Direct Volume Rendering of Tree-based Tetrahedral Adaptive Mesh Refinement Data
Musa Ege Ünalan
Master Student
(Supervisor: Prof.Dr.Uğur Güdükbay) Computer Engineering Department
Bilkent University
Abstract: Ray-tracing-based direct volume rendering (DVR) techniques often use data representations such as regular grids, unstructured meshes, and adaptive mesh refinement (AMR) data. A less-explored option for DVR is tree-based tetrahedral AMR data (Tet-AMR), which combines the benefits of unstructured meshes and AMR by having both a coarse unstructured tetrahedral mesh that can represent complex domains, on which acceleration structures can be constructed to perform efficient ray-triangle intersection tests, and a forest of refinement trees, each rooted at a coarse mesh element, increasing detail where needed. Tet-AMR data can be visualized by converting it to an unstructured mesh representation; however, this approach introduces new unstructured elements, increasing memory usage during rendering while decreasing the performance of acceleration structures. We propose leveraging the regularly subdivided nature of the tetrahedral refinement trees by only storing the coarse geometry during rendering. We construct a bounding volume hierarchy over the coarse mesh to efficiently identify the refinement trees from which to sample.
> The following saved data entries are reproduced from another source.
First-principles data

the gas-phase reaction SiCl2I2 → SiCl2 + I2 by transition-state theory on ωB97M(2)//PBE0-D3(BJ) with Lindemann falloff (remark: the same calculation in ωB97M-V missed its lab check on main-group rates; the program warned about an electronic state) -> log10 of the rate constant in s⁻¹ (300 °C, in 100 Pa of N2) -16.3
antipolar Pbca phase of Hf₀.₅Zr₀.₅O₂ with 9.38% Ti substitution on the cation sublattice, relaxed lattice parameters and positions (zero stress), one Zr₁₅Hf₁₄Ti₃O₆₄ SQS, no configurational averaging by DFT (r2SCAN) (remark: not checked against measurements) -> energy relative to the polar Pca21 phase -3.0 meV per formula unit
pristine TiN(100), reaction [C4H9O3P]H* + MoF6 → [C4H9O3P]MoF5* + HF at a full inhibitor layer of butylphosphonic acid (bound by BuPO3H2 → PC4H10O3* + ½ H2; 5.6 per nm²), lateral cell area 1.78 nm², under 10 Pa of gas by transition-state theory on rev-vdW-DF2//r²SCAN+rVV10 (remark: not checked against measurements; from a constrained structure, not a true saddle; its electronic state is in doubt; with estimated vibrations) -> log10 of the reaction probability per collision (400 °C) -31.8
the gas-phase dissociation In(MeCp)Me⁻ (rearranged) → In(MeCp) + CH3⁻ by ωB97M-V//ωB97X-D3(BJ) (remark: not checked against measurements) -> dissociation energy at 0 K 1.96 eV
the reaction Cu(hfac)2* → Cu(CF3C(O)CC(CF3)O)(hfac)* + H* on Cu(111), hfac: hexafluoroacetylacetonate by harmonic transition-state theory on r²SCAN+rVV10//rev-vdW-DF2 (remark: the same calculation in rev-vdW-DF2 missed its lab check on barriers; the barrier may be too low, as DFT didn't follow the whole path) -> log10 of the forward rate constant in s⁻¹ (200 °C) 3.0, log10 of the forward rate constant in s⁻¹ (300 °C) 4.7, log10 of the forward rate constant in s⁻¹ (400 °C) 5.9, log10 of the backward rate constant in s⁻¹ (300 °C, per site at unit coverages) 4.8, log10 of the reaction probability per collision from the gas (300 °C) 0.0
an isolated pair of neutral H and Te atoms, lowest electronic state found, relative to the separate atoms by scalar-relativistic ωB97M-V (remark: not checked against measurements) -> interaction energy (0.6 Å apart) 73.22 eV, interaction energy (0.7 Å apart) 44.82 eV, interaction energy (0.8 Å apart) 27.25 eV, interaction energy (0.9 Å apart) 15.91 eV, interaction energy (1 Å apart) 8.546 eV, interaction energy (1.1 Å apart) 3.800 eV
bare Mo(110), reaction MoO2(acac)2 → MoO(acac)2* + O* (MoO2(acac)2 = bis(acetylacetonato)dioxomolybdenum) at a full inhibitor layer of butanethiol (bound by BuSH → C4H9S* + ½ H2; 5.9 per nm²), 1.54 nm² cell, gas at 10 Pa by transition-state theory on rev-vdW-DF2//r²SCAN+rVV10 (remark: not checked against measurements; from a constrained structure, not a true saddle; the final products' energy is unknown; with estimated vibrations) -> log10 of the net rate per site in s⁻¹, ignoring competing reactions (150 °C) -66.8, log10 of the net rate per site in s⁻¹, ignoring competing reactions (250 °C) -55.0, log10 of the net rate per site in s⁻¹, ignoring competing reactions (350 °C) -47.0
formation of B* and O* from BO* on a γ-TiAl(110) slab terminated by its Al layer by rev-vdW-DF2 (remark: this method missed its lab check) -> activation barrier from the adsorbed reactant 0.93 eV
N on O's site in amorphous In-Zn oxide (In:Zn = 5:1), mean over sites, Fermi level at the conduction band minimum, against ½N2 and ½O2 by HISS (remark: a learned potential made the glass; not checked against measurements, and a related check on crystals missed) -> formation energy (charge +1) 5.34 eV, formation energy (charge -1) 4.34 eV
hydrogenated amorphous silicon carbonitride (SiCN:H) with 39% H (modelled as Si36N22C28H54), reaction Si-H + CH3OH → Si-OCH3 + H2 of one molecule with one Si-H bond, at one 1.49 Å bond picked as typical, with the attacked Si bonded to 1 H, 2 N and 1 C, and the leaving H to 1 Si by transition-state theory on r²SCAN+rVV10 (remark: not checked against measurements; the glass is a bond-switching model; may be several orders of magnitude too high; no tunnelling or back reaction) -> log10 of the rate constant in s⁻¹ (once the molecule is beside the bond, 25 °C) -19.0, log10 of the rate per bond in s⁻¹ (in equilibrium with the gas at 1 bar, 25 °C) -19.2
dissociative electron ionisation of an isolated IrHCl molecule into IrCl⁺, atomic hydrogen and 2 outgoing electrons by ωB97M-V//ωB97X-D3(BJ) (remark: not checked against measurements) -> thermochemical threshold energy at 0 K 11.85 eV
(Mg, Ta)-codoped w-AlN with Mg on 25% and Ta on 12.5% of cation sites, (0001) film, biaxial strain ε = 0%, one quasi-random cation arrangement in an Al₃₀Mg₁₂Ta₆N₄₈ cell by DFT (r2SCAN) (remark: not checked against measurements) -> lattice constant a 3.221 Å, lattice constant c 5.063 Å
monolayer H-MoTe2 on a polar monolayer of α-In2Se3, 2×2 on √3×√3 cells, rotated by 30°, the polar layer strained to fit, the polar layer's dipole towards H-MoTe2, which lies on its fourfold side by HSE06 on r²SCAN+rVV10 geometries (remark: not checked against measurements) -> valence band maximum relative to the vacuum above (at K in the supercell's folded zone) -5.212 eV, share of the valence band maximum on layer 1 from the bottom 0.00 %, share of the valence band maximum on layer 2 from the bottom 100 %, conduction band minimum relative to the vacuum above (at Γ in the supercell's folded zone) -4.004 eV, share of the conduction band minimum on layer 1 from the bottom 92 %, share of the conduction band minimum on layer 2 from the bottom 8 %
cluster of 5 Ir atoms on the clean W termination of WC(0001), without surface reaction by RPBE (remark: the same calculation in r2SCAN+rVV10 missed its lab check; a larger cell may hold a lower, longer shape) -> energy of the heaped or upright form less the flat-lying form 2.63 eV
the gas-phase dissociation TaBr5 → TaBr4 + Br by ωB97M-V//ωB97X-D3(BJ) (remark: not checked against measurements) -> bond dissociation energy at 0 K 2.61 eV
amorphous Si₃N₄, surface groups: 4.3 NH₂/nm² + 4.3 NH/nm², reaction [C4H10N]H* + HfCp(NMe2)3 → [C4H10N]Hf(C5H5)(NMe2)2* + HNMe2 (HfCp(NMe2)3 = (cyclopentadienyl)tris(dimethylamido)hafnium) at a full inhibitor layer of butylamine (bound by BuNH2 → C4H11N*; 1.7 per nm²), lateral cell area 1.16 nm², under 10 Pa of gas by transition-state theory on optB88-vdW//r²SCAN+rVV10 (remark: not checked against measurements; an unconfirmed saddle; its edge-sharing tetrahedra may be unusually reactive; one patch of a glass that a learned potential made; other bonds change too; the slab has a lower form; with estimated vibrations) -> Arrhenius activation energy of the reaction from the adsorbed state (250 °C) 0.95 eV, log10 of the rate constant of the reaction from the adsorbed state in s⁻¹ (250 °C) 2.7, log10 of the reaction probability per collision (250 °C) -4.5
monoclinic HfO₂, nitrogen at an interstitial site, total magnetic moment 0 μB for q = +3 and 1 μB for q = +2 by hybrid DFT (HSE06) -> transition level above valence band (+3/+2) 0.94 eV, transition level below conduction band (+3/+2) 4.78 eV
surface reaction BF* + H* → HF* + B* on the Ru(0001) surface by rev-vdW-DF2 -> B-F distance in the transition state (breaking bond) 1.65 Å, F-H distance in the transition state (forming bond) 1.06 Å, magnitude of the transition state's imaginary frequency (rigid slab) 655 cm-1, net Bader charge on the adsorbate in the transition state 0.15 e, zero-point correction to the forward barrier -0.04 eV
α-Al₂O₃, carbon dopant on an oxygen site, charge +1, spin 1/2, about C1 symmetry, nucleus: Al with 5 O at 1.87 to 2.02 Å and 1 C at 1.94 Å, 1.94 Å from the atom with the most spin by hybrid DFT (HSE06) (remark: this charge is never the stable one) -> quadrupole coupling eQVzz/h of ²⁷Al -12.6 MHz, field-gradient asymmetry η 0.30, net spin on the atom (in its Voronoi cell) 0.000 electrons, net s spin on the atom (in its PAW sphere) -0.004 electrons, net p spin on the atom (in its PAW sphere) -0.005 electrons, net d spin on the atom (in its PAW sphere) 0.002 electrons
amorphous In-Ga-Zn-O (In:Ga:Zn = 4:2:3), O atom (bonded to 1 In, 1 Ga and 1 Zn; to 1 In, 1 Ga and 2 Zn without the defect; 1.51 Å from the defect) at interstitial H (charge +1; as a hydroxyl; nearest metals Zn at 2.3 Å, In at 2.4 Å, Ga at 2.5 Å, Zn at 2.7 Å and In at 3.0 Å) by LAK on r²SCAN geometries (remark: such values missed their lab check; a learned potential made the glass; includes a lasting rearrangement of the glass; the sign means little, as η is near 1) -> quadrupole coupling C_Q of ¹⁷O 2.71 MHz
isolated system of one neutral bromine atom and one neutral krypton atom, energies in the center-of-mass system, collision at zero impact parameter, lowest state found by scalar-relativistic CCSD(T) (remark: not checked against measurements) -> distance of closest approach (at 1 eV) 2.435 Å, distance of closest approach (at 3 eV) 2.139 Å, distance of closest approach (at 10 eV) 1.795 Å, distance of closest approach (at 30 eV) 1.462 Å, distance of closest approach (at 100 eV) 1.138 Å, distance of closest approach (at 300 eV) 0.860 Å
F⁻ attack on Ge(OH)₃-H in water with cleavage of the Ge–H bond, extra explicit waters: 3, etchant: 1 M, mechanism: associative by ωB97M-V/SMD//B3LYP-D4 (remark: this method missed its lab check) -> Gibbs energy of the reactant complex relative to the separated reactants (25 °C) 20.2 kJ/mol, Gibbs energy of the first transition state relative to the separated reactants (Ge-F forms, 25 °C) 31.3 kJ/mol, Gibbs energy of the first intermediate relative to the separated reactants (adduct, 25 °C) 27.5 kJ/mol, Gibbs energy of the second transition state relative to the separated reactants (Ge-H breaks, 25 °C) 147.3 kJ/mol, Gibbs energy of the second intermediate relative to the separated reactants (with the bond broken and a new group on the center, 25 °C) 136.9 kJ/mol, Gibbs energy of the third transition state relative to the separated reactants (2 H transfers, 25 °C) 149.1 kJ/mol
α-cristobalite SiO2(101) with 4.9 single silanols per nm², F atom (bonded to Ta; F-Ta 1.84 Å) of intact adsorbed TaF5, coverage 0.61 per nm² by PBEsol ΔSCF on r²SCAN+rVV10 geometries (remark: its lab check passed, but had no case like this) -> core-level F 1s binding energy (from the vacuum level of the adsorbate-free surface, calibrated to one measured line) 692.23 eV
(112̄4) symmetric tilt boundary about the [11̄00] axis in hexagonal close-packed Hf by DFT (r2SCAN) (remark: not checked against measurements) -> work of cleaving the perfect crystal on the boundary's planes 4.40 J/m²
dissociation of AsOCl₂ into AsCl₂ and O in the gas phase by r²SCAN-D4//ωB97X-D3(BJ) (remark: not checked against measurements) -> bond dissociation energy at 0 K 3.50 eV
five-coordinate site of GaF₃(011̄2), ligand transfer F* + Al(CH3)3 → CH3* + AlF(CH3)2, which hands CH3 to a top Ga atom (originally bonded to 5 F), 2.01 nm² surface cell by HSE06-D3(BJ)//r²SCAN+rVV10 (remark: not checked against measurements) -> reaction energy (from the separated reactants to the separated products) -0.52 eV, reaction energy (from the separated reactants to the adsorbed products, before desorption) -2.30 eV, desorption energy of the gaseous product 1.78 eV
dissociative electron attachment to gas-phase CF₃OO yielding CF₃O⁻ + O, parent molecule: trifluoromethylperoxyl radical by CCSD(T)//ωB97X-D3(BJ) (remark: not checked against measurements) -> thermochemical threshold energy at 0 K -1.95 eV
gaseous SiCl(SH), name: chloro(sulfanyl)silicon by ωB97M-V without VV10//ωB97X-D3(BJ) -> dipole moment 1.71 D
Co [#225], unsupported 0.69-nm-thick nanosheet with (100) faces, made, 4-monolayer film, J ∥ [001], 300 K by DFT (PBEsol) (remark: not checked against measurements; a lower magnetic state may have been missed) -> ballistic conductance per width (Fermi level shifted by -0.2 eV) 14.3 G₀/nm, ballistic conductance per width (Fermi level shifted by -0.1 eV) 13.6 G₀/nm, ballistic conductance per width (Fermi level shifted by +0.1 eV) 14.1 G₀/nm, ballistic conductance per width (Fermi level shifted by +0.2 eV) 14.5 G₀/nm
dangling bond on an O atom bonded to one Si, near the interface between SiO₂ and Si(110), model 2, in the amorphous SiO₂, 3.6 Å away from interface 2 by HISS (remark: one site in one model; shallow levels aren't counted; a metastable neutral radical may be missing) -> stable charge across the gap of Si -1 e
the reaction RhCl(CO)2* → RhCl(CO)* + CO* on Rh(111) precovered with 9.9 Si per nm², 1.01 nm² cell by rev-vdW-DF2 -> Rh-C distance in the transition state (breaking bond) 2.85 Å, magnitude of the transition state's imaginary frequency (rigid slab) 44 cm-1, net Bader charge on the adsorbate in the transition state -1.81 e, zero-point correction to the forward barrier -0.04 eV
Cu2O(100) with 5.6 bridging OH per nm² (a model of copper's native oxide), reaction Ru(cymene)(chd) → Ru(cymene)* + chd (with one of the surface's OH pulled off it and onto the Ru in the product's settled form; Ru(cymene)(chd) = (1,3-cyclohexadiene)(p-cymene)ruthenium), 1.43 nm² cell, gas at 10 Pa by transition-state theory on rev-vdW-DF2//r²SCAN+rVV10 (remark: this method missed its lab check on sticking probabilities; a higher saddle may lie on the way; a lower path may exist; crowded by its periodic images; the saddle may be that of another motion; with estimated vibrations) -> Arrhenius activation energy of the reaction from the adsorbed state (250 °C) 2.45 eV, log10 of the rate constant of the reaction from the adsorbed state in s⁻¹ (250 °C) -12.4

Then, we generate the geometry of the finer level elements on the fly when traversing the refinement trees to find the actual elements to sample. We also show that the tree structure can be utilized to implement a dynamic view-dependent level of detail effect, improving performance by decreasing fidelity in regions that minimally affect the final image. It can be used to obtain a density range for each tree, enabling empty space skipping with ray marching renderers or used as local majorant extinctions with delta tracking renderers to improve performance. Our proposed method outperforms or performs comparably to rendering the Tet-AMR as an unstructured mesh, using less memory and enabling the described effect and optimizations on the various datasets we have tested with our GPU renderers.